Talking Heads leader David Byrne is still pursueing his lawsuit against Gov. Charlie Crist for using one of his songs in a YouTube campaign ad. He wants $1 million because he believes the ad suggests that he endorsed Crist and did harm to his reputation. Today he explained the situation to Rolling Stone.
"Anyone viewing the ad and hearing me singing would assume that I endorse Crist. There is no way I can now contact all those people and their friends and families and explain that that is not the case," says Byrne.
Listen, we respect the hell out of Byrne as a musician, but $1 million? Really? The most viewed video on Charlie's YouTube page has only a little over 12,000 views. Most of the videos are lucky if they break 1000 views, so at most we're betting only a few thousand people actually saw the ad (which is now down).

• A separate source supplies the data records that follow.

DFT results

At the DFT (PBEsol) level, Zr on the Sn site in rutile tin(IV) oxide [P42/mnm] (charge-neutral) shows a distance from Zr to O (the 2 nearest O) of 2.09 Å, a stretching force constant between Zr and O (the 2 nearest O) of 5.4 eV/Å², a distance from Zr to O (the 3rd to 6th nearest O) of 2.09 Å and a stretching force constant between Zr and O (the 3rd to 6th nearest O) of 6.0 eV/Å².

Calculated properties

- orthorhombic BiAl3O6 in Cmc2_1: r²SCAN+rVV10 calculated direct band gap 3.63 eV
Calculated properties

## Hf2ZrSnSe8 (P2/m), neutral Li interstitial, 24-atom cell
rVV10 results
DOS within ~0.4 eV of E_F: 0.191 states/eV per atom

## ordered Ga0.5Al0.5Sb (C222)
r²SCAN+D3(BJ)-ATM results
DOS within ~0.4 eV of E_F: 0.330 states/eV per atom

## Hf2Zr3C2N3 (Cm), neutral nitrogen self-interstitial (N_i), 30-atom simulation cell
r2SCAN results
DOS within ~0.4 eV of E_F: 0.242 states/eV per atom

## MgRu2Ge2 (I4/mmm)
WC results
DOS within ~0.4 eV of E_F: 0.380 states/eV per atom

## ordered Zr3In0.5Al0.5 (Pm-3)
vdW-DF3-opt1 results
DOS within ~0.4 eV of E_F: 1.114 states/eV per atom

## NbW2AlN4 (Pm)
rev-vdW-DF2 results
DOS within ~0.4 eV of E_F: 0.382 states/eV per atom

## Au2Cu3Zn3 (Pmmm), cadmium substitutional on copper (Cd_Cu) (next to 4 Au, 4 Cu and 4 Zn), sublattice concentration 1/12
r²SCAN+rVV10 results
remark: doubtful
DOS within ~0.4 eV of E_F: 0.250 states/eV per atom

## La2Pt3AuAl4 (P-4m2), neutral lanthanum self-interstitial (La_i), 40-atom simulation cell
r²SCAN+SOC results
DOS within ~0.4 eV of E_F: 0.503 states/eV per atom

## IrPtNi4Al6 (P1), germanium substitutional on aluminum (Ge_Al) (site 4 of 6), sublattice concentration 1/18
r²SCAN+SOC results
DOS within ~0.4 eV of E_F: 0.365 states/eV per atom

## SrCa2Au (P4/mmm)
HISS results
DOS within ~0.4 eV of E_F: 0.737 states/eV per atom

## V10Si6C (P-31m), W substituting for V (site 3 of 3), 1 in 20
r²SCAN+SOC results
DOS within ~0.4 eV of E_F: 0.657 states/eV per atom

## YCu7O12 (Im-3)
r2SCAN results
DOS within ~0.4 eV of E_F: 0.355 states/eV per atom

## CsCl-type CaPd, neutral interstitial boron atom (B_i), 32-atom simulation cell
HSE03 results
DOS within ~0.4 eV of E_F: 0.357 states/eV per atom

## PtCoO2 (R-3m), chlorine substitutional on oxygen (Cl_O), sublattice concentration 1/14
LDA results
DOS within ~0.4 eV of E_F: 0.430 states/eV per atom

## GdCd2 (P6/mmm), lutetium substitutional on gadolinium (Lu_Gd), 25% Lu doping
LDA (VWN) results
DOS within ~0.4 eV of E_F: 1.390 states/eV per atom
spin polarisation of the electronic states near the Fermi level: -48.71 %
net spin magnetic moment per cell: 22.01 μ_B
largest local magnetic moment (spin contribution): 7.039 μ_B

## D03-ordered Fe3Al, antimony substitutional on iron (Sb_Fe) (next to 8 Fe), sublattice concentration 1/24
PBEsol results
DOS within ~0.4 eV of E_F: 1.133 states/eV per atom
spin polarisation of the electronic states near the Fermi level: -14.51 %
net spin magnetic moment per cell: 39.88 μ_B
largest local magnetic moment (spin contribution): 2.409 μ_B

## YTaN2 (Pnma)
r²SCAN+SOC results
DOS within ~0.4 eV of E_F: 0.192 states/eV per atom

## PtTa2S4Se2, Cl substituting for Se in a sheet, 1 in 10
LDA results
DOS within ~0.4 eV of E_F: 0.150 states/eV per atom

## L12 Au3Cu, sodium substitutional on copper (Na_Cu), sublattice concentration 1/8
PBEsol results
DOS within ~0.4 eV of E_F: 0.294 states/eV per atom

## Au3InSbBi (P21/m), neutral bismuth vacancy (V_Bi), 24-atom simulation cell
rev-vdW-DF2 results
DOS within ~0.4 eV of E_F: 0.407 states/eV per atom

## Sc6AlSn (P4/mmm), lead substitutional on tin (Pb_Sn), sublattice concentration 1/4
r2SCAN results
DOS within ~0.4 eV of E_F: 1.434 states/eV per atom

## Sc5ZrN6 (C2/m)
HSE06 results
DOS within ~0.4 eV of E_F: 0.108 states/eV per atom

## 1T-NbSe2
LDA results
DOS within ~0.4 eV of E_F: 0.558 states/eV per atom

## Sc2Rh6B (Fm-3m)
AM05 results
DOS within ~0.4 eV of E_F: 0.742 states/eV per atom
| Compound | Space group | System | Theory | Remark | Result |
|---|---|---|---|---|---|
| cubic Au$_3$In$_4$ | I$\bar{4}$3d, no. 220 | neutral In on the Au site (InAu), 28-atom simulation cell | HSEsol | - | density of states within about 0.4 eV of the Fermi level 0.299 states/eV per atom |
| orthorhombic MgSi$_2$O$_5$ | Cmcm, no. 63 | (001) facet, slab thickness = 14.4 Å | DFT-PBEsol | - | electron affinity 4.05 eV |
| orthorhombic silver sesquioxide | Fdd2, no. 43 | Pd on the Ag site (PdAg), sublattice concentration 1/12 | DFT-HSE06 | doubtful: it includes the strain energy of another functional's geometry | substitution energy -0.85 eV |
| La4Cu8Ge2Sb5P | I-42m | - | DFT-HSE06 | - | density of states within about 0.4 eV of the Fermi level 0.140 states/eV per atom; energy of mixing from La2Cu4GeSb3 and La2Cu4GeP3 in the P-4m2 structure 0.849 meV/atom |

Simulation summary

According to B2GP-PLYP-D3(BJ)//ωB97X-D3(BJ), the gas-phase dissociative ionization e⁻ + ZnMe(SiMe3) → ZnMe⁺ + SiMe3 + 2 e⁻ (remark: not checked against measurements) has a thermochemical threshold E_th(0 K) of 10.10 eV.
Crystal, System, Theory, Remark, Onset of the O K-edge absorption (where the cross-section reaches 0.25 Mb) [eV], Centroid of the O K-edge absorption (over 528 to 548 eV) [eV], Peak energy of the O K-edge absorption (1st of 2 peaks) [eV], Peak energy of the O K-edge absorption (2nd of 2 peaks) [eV]
"amorphous mixed oxide of indium, gallium and zinc in the atomic proportions 5:1:3", "O atom (neighbours Ga at 1.85 Å (which has 4 O), Ga at 1.86 Å (4 O), In at 2.20 Å (6 O)), defect-free, melt-quenched sample 2, broadened by 1 eV, energy scale aligned to the experimental peak of ZnO", LAK with a full core hole on r2SCAN geometries, such values missed their lab check; a learned potential made the glass, 532.29, 538.48, 536.2, 546.3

A Ga atom (bonded to 4 O; 2.85 Å from the defect) at an O vacancy holding one H (charge +1; as H on metal; the missing O was bonded to 2 In and 1 Zn; nearest metals In at 2.1 Å, In at 2.1 Å, Zn at 2.3 Å, Ga at 2.9 Å and Zn at 3.1 Å) in InGaZnO4 with an amorphous structure was studied in DFT-r2SCAN (remark: such values missed their lab check; a learned potential made the glass; the structure isn't a minimum in HSE06), where its quadrupole coupling C_Q of ⁷¹Ga equals -12.9 MHz and its field-gradient asymmetry η equals 0.66.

Computed values

| Compound | Space group | Case | Functional | Remark | Lowest zone-center optical phonon frequency (negative if imaginary) [cm⁻¹] |
|---|---|---|---|---|---|
| orthorhombic ruthenium diboride | Pmmn, orthorhombic | -2.4% [100] uniaxial strain | DFT (PBEsol) | - | 143.6 |
| WMo | Cmmm | -2% biaxial strain in the (100) plane | DFT (PBEsol) | - | 147.5 |
| Ge1 Sb2 Se2 Te2 | - | freestanding sheet, uniaxially strained by +0.75% along a shortest lattice vector | rVV10 | - | 28.10 |
| rhombohedral As1 I1 Mg2 | R3m, rhombohedral | - | DFT-LDA | doubtful | 43.65 |
| rhombohedral Hg1 Sb2 Si1 | R3m, rhombohedral | - | PET-OMAD-S (machine-learned potential) | - | 31.76 |
| rhombohedral antimony telluride | R-3m, rhombohedral | ε = +4.5% along [11-20], all other strain components zero | PBE+D3(BJ) | - | 45.79 |
| hexagonal Hg1 Pb1 Se1 Te1 | P6<sub>3</sub>mc, hexagonal | - | PET-OMAD-S+D3(BJ) (machine-learned potential) | - | 10.37 |
| orthorhombic tin monoxide | Pmn2<sub>1</sub>, orthorhombic | - | PBE+D3(BJ) | - | 95.77 |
Calculated properties

Crystal & Symmetry & Method & Remark & E$_{f}$ [eV per atom] \\
\hline
InGaBP$_{3}$ & P3m1 & HSE06 & - & -0.08 \\
As$_{2}$OS$_{2}$ & P4/nmm & rVV10 & - & -0.42 \\
Ca$_{2}$AgAuCu$_{2}$Si$_{4}$ & C222 & r2SCAN & - & -0.40 \\
Y$_{2}$Sc$_{2}$Sn$_{2}$N & I4/mmm & LDA & - & -1.33 \\
I8Br3Cl & P1 & rVV10 & - & -0.51 \\
TaNbSb$_{2}$ & Pmm2 & PET-MAD-S 1.6 (machine-learned potential) & - & -0.08 \\
HgGa$_{2}$Se$_{4}$ & P-42m & LDA & - & -0.46 \\
Zr$_{4}$GaC$_{2}$S & P-6m2 & LDA & - & -1.24 \\
Nb$_{6}$As$_{5}$P & P-62m & WC & - & -0.79 \\
In$_{3}$AlP$_{3}$Bi & Cm & LDA & doubtful: it includes the strain energy of another functional's geometry & -0.14 \\
Pb3STeSe & C2/m & r2SCAN & - & -0.60 \\
Cr$_{2}$Ru & Fd-3m & HSE06 & - & 0.76 \\
CsAcTeSe & R3m & r2SCAN & - & -1.93 \\
MoSiSb & P4/nmm & SCAN & doubtful: it includes the strain energy of another functional's geometry & -0.10 \\
Cd$_{5}$S$_{4}$Se & Cm & PET-OMat-S (machine-learned potential) & - & -0.64 \\
SbAsSSe$_{2}$ & C2/m & PET-OMat-S+D3(BJ) (machine-learned potential) & - & -0.22 \\
Ga$_{5}$PSb$_{4}$ & Cm & PBEsol & - & -0.15 \\
Pd$_{2}$Te$_{2}$IBr$_{3}$ & Pm & rev-vdW-DF2 & - & -0.52 \\
Ca$_{2}$AlN$_{4}$ & I4/mmm & r2SCAN & doubtful & -0.09 \\
CoNi4Al5 & P4/mmm & LDA & - & -0.70 \\
CdBe$_{3}$S$_{2}$Te$_{2}$ & Pm & HSE06 & - & -0.69 \\
BaGa2Se4 & Cccm & r2SCAN & - & -1.29 \\
Nb$_{3}$VCN$_{2}$ & Immm & PBEsol & - & -0.96 \\
Cu$_{3}$ZnO$_{4}$ & P-43m & MACE-MPA-0 (machine-learned potential) & - & -0.77 \\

- tetragonal CuNiMnO₄ [P4₃22]: r²SCAN+U volumetric mass density 5.67 g/cm3, energy relative to the most stable decomposition products 42 meV atom⁻¹
- monoclinic AsTe₂ [C2]: optB86b-vdW magnetization M 0.00 Bohr magnetons per atom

DFT results

Within rev-vdW-DF2, 2H-tungsten diselenide (+1.5% biaxial strain in the (0001) plane, other dimensions held) is found to have a mean distance to the nearest neighbour of 2.556 Å, a shortest distance from W to its first shell of neighbours of 2.556 Å and a longest distance from W to its first shell of neighbours of 2.556 Å.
Simulation summary

Crystal & Case & Method & Volume [Å^3/atom] & experimental value \\
\hline
2H-tantalum disulphide & at a pressure of 3 GPa & PBE+rVV10L & 18.6 & TaS2 (P63/mmc) at ambient pressure: volume = 19.18 Å³/atom (diffraction) \\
{"compound": "hexagonal LaH₂F", "space_group": "P6/mmm, no. 191", "system": "-1% uniaxial strain along [11-20]", "method": "r2SCAN meta-GGA", "remark": "without LO-TO splitting", "highest optical phonon frequency at Γ [cm-1]": 1154}
{"compound": "tetragonal potassium tantalum oxide K₃TaO₈", "space_group": "I4̄2m, no. 121", "system": "-0.75% biaxial strain in the (001) plane", "method": "DFT (PBEsol)", "remark": "without LO-TO splitting", "highest optical phonon frequency at Γ [cm-1]": 901, "expt.": "unstrained K3TaO8 (I-42m): highest zone-centre phonon = 833 cm⁻¹ (powder, room-temperature Raman)"}
{"compound": "WC-type molybdenum mononitride", "space_group": "P6̄m2, no. 187", "system": "-1% uniaxial strain along [1-100]", "method": "PET-MAD-S 1.6 (machine-learned potential)", "remark": "without LO-TO splitting", "highest optical phonon frequency at Γ [cm-1]": 399}
{"compound": "PdPt3Si4", "space_group": "Pm", "method": "PET-OMat-S (machine-learned potential)", "remark": "without LO-TO splitting", "highest optical phonon frequency at Γ [cm-1]": 401}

Computed values

TiSnS2Se2 (P2/m), sheet, 2 layers; LDA; workfunction: 6.06 eV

Calculated properties

Task: estimate the PET-OMat-S (machine-learned potential) result for CoRuNi2Ge4 (space group Pm, No. 6).
Answer: shear modulus (Hill average) 65.93 GPa and Young's modulus (Hill average) 172.5 GPa

Task: estimate the GFN1-xTB (tight binding) result for 3R-MoSSe (-1% strain applied along the [11-20] axis).
Answer: hole mass (harmonic mean over directions) 1.159 m_e, energy relative to the unstrained cell 0.749 meV/atom and uniaxial stress, positive in tension -1.323 GPa

Q: What does GGA-PBE give for Zr3CN2 (space group P-3m1) (-2% biaxial strain in the (0001) plane)?
A: The computed band gap is 0.0 eV.

Q: What does r²SCAN give for Sn2GeSi7 (space group Imm2) (+1.5% shear strain between [001] and [100]) (remark: doubtful: the gap is so narrow that the bands may be crossed or inverted)?
A: The computed smallest direct gap is 0.103 eV.

Q: What does GGA-PBEsol give for CaCl2 (space group Fm-3m, No. 225) (remark: without LO-TO splitting)?
A: The top optical phonon is 194 cm⁻¹.

Measurements on BaHgGeSe4 (Ama2) find a volume of 29.65 Å³/atom (153 K, diffraction).
Task: estimate the PET-MAD-S 1.6 (machine-learned potential) result for BaHgGeSe4 (space group Ama2, No. 40).
Answer: volume 31 Å³ per atom

Q: What does SevenNet-0 (machine-learned potential) give for TaWCo6 (space group P4/mmm, No. 123)?
A: The elastic constant C44 is 98.92 GPa.

Task: estimate the GGA-PBEsol result for HfNbN2 (space group P4/mmm).
Answer: density of states within about 0.2 eV of the Fermi level 0.416 states/eV per atom and mean Fermi velocity 8.845 10⁵ m/s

Calculated properties

We ran PBE on TiN-gated GaN with an 8-monolayer nitride barrier (layer sequence 7×Al, 1×Ga) and In in channel monolayer 3 at strain ε = −2.4% (remark: planes in order from the GaN) and found that its two-dimensional carrier density n_2D is 18.3 10¹²/cm², its average barrier height is 1.94 eV, its minimum nitride-plane buckling is 0.61 angstrom, its electron gas depth is 5.99 angstrom and its energy difference between subbands is 1.16 eV.
When NbC on nitride planes Al·Al·Al·Al·Al·Al·Al·Al·Al·Al·Al·Al·Al·Al on GaN at −2% strain, In in channel plane 7 is calculated with PBE (remark: planes in order from the GaN), the two-dimensional carrier density n_2D is 23.0 10¹²/cm², the average barrier height is 1.98 eV, the minimum nitride-plane buckling is 0.60 angstrom, the electron gas depth is 14.5 angstrom and the energy difference between subbands is 0.599 eV.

Calculated properties

When In3Pt2 (C2/m) is calculated with HSEsol, the calculated bandgap is 0.00 eV.
We ran DFT-HSE06 on intermetallic TiNb6Ga (Amm2, No. 38) and found that its calculated bandgap is 0.00 eV.
We ran GW (G0W0@HSE06) on Hf1 O6 Si1 Sn2 (R3, No. 146) ((0001) plane strained biaxially by -3%, remaining dimensions unchanged) and found that its calculated bandgap is 3.08 eV.
When intermetallic Zr2VMo2 (R-3m, No. 166) is calculated with PBEsol+DMFT, the calculated bandgap is 0.00 eV.
When C2 N6 Si1 Y2 (C2/m, No. 12) is calculated with DFT-HSE06, the calculated bandgap is 3.61 eV.
When Lu3ScB8 (P6/mmm) is calculated with DFT-r2SCAN, the calculated bandgap is 0.00 eV.
We ran DFT-HSE06 on ordered Cd0.5Hg0.25Zn0.25Te (Pm, No. 6) and found that its calculated bandgap is 1.03 eV.
When ordered Mg0.5Cd0.25Hg0.25Te (P3m1, No. 156) (biaxially strained by -2% in the (0001) plane) is calculated with WC, the calculated bandgap is 0.65 eV.
When intermetallic HgNi (Pm-3m, No. 221) (biaxially strained by -1.5% in the (001) plane) is calculated with DFT-HSE06, the calculated bandgap is 0.00 eV.
We ran DFT-HSE06 on intermetallic HgPdAu6 (I4/mmm, No. 139) and found that its calculated bandgap is 0.00 eV.
We ran DFT-HSE06 on Sr4GeTeI2 (P2/m) (-3% uniaxial strain along [100]) and found that its calculated bandgap is 0.75 eV.
When Ge1 Li2 Ra1 Se4 (I-42m, No. 121) is calculated with B3PW91, the calculated bandgap is 2.83 eV.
When Ba4CaBi2O2 (P4/mmm, no. 123) is calculated with r2SCAN meta-GGA, the mean electron effective mass is 0.14 electron masses.
We ran rMS-RPBEl on LuAgOSe (P4/nmm, no. 129) and found that its mean electron effective mass is 0.18 electron masses.
We ran r2SCAN+D4 on ordered Al0.75Ga0.25Se2 (P1, no. 1) and found that its mean electron effective mass is 0.33 electron masses.
When Zn4SSeTe2 (P3m1, no. 156) is calculated with r2SCAN meta-GGA, the mean electron effective mass is 0.15 electron masses.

First-principles data

[r2SCAN+D4] MgK2ZnH4F2 [I4/mmm] (remark: doubtful: the cell and its end members may not have kept one structure): energy relative to the composition-weighted average of MgK2ZnF6 and MgK2ZnH6 in their Fm-3m forms = -4.503 meV/atom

More people have actually heard about the lawsuit at this point than saw the ad in the first place. Maybe it wouldn't be so hard to "contact all those people."
Byrne also says there's no chance for a settlement.
"We tried hard to resolve this before filing the lawsuit. Our legal system has the problem that money often dictates whether someone files a lawsuit or not. It's often assumed, rightly, by the powerful, that the little guy won't spend the money to take it to court. I was left with no choice but to file this lawsuit. I'm sure we will continue to explore settlement options."
Crist's campaign is pretty stretched for cash at the moment, running with out the backing of a major party and what not, and Crist himself isn't a rich man. He's never even owned a house (well, of course, he's got that rich wife now...).
Byrne's Talking Heads meanwhile had a string of gold and platinum records. While Byrne hasn't licensed his music for commercials before, he certainly has licensed them for movie soundtracks. Soundtracks from such respectable films as Transformers 2: Revenge of the Fallen, He's Just Not That Into You, Baby Mama, Bi the Way, The Benchwarmers, Sky High, Bewitched, 13 Going on 30, and of course the classic live action adaptation of Inspector Gadget.
We're not exactly buying Byrne's claim that he's "the little guy" who cares so deeply about the way his music is used. We mean He's Just Not That Into You, really?
If Byrne wants to make a point about musician's rights to how there songs are used, that's great, but a milli for a YouTube thing no one saw? The price just strikes us as a little ridiculous.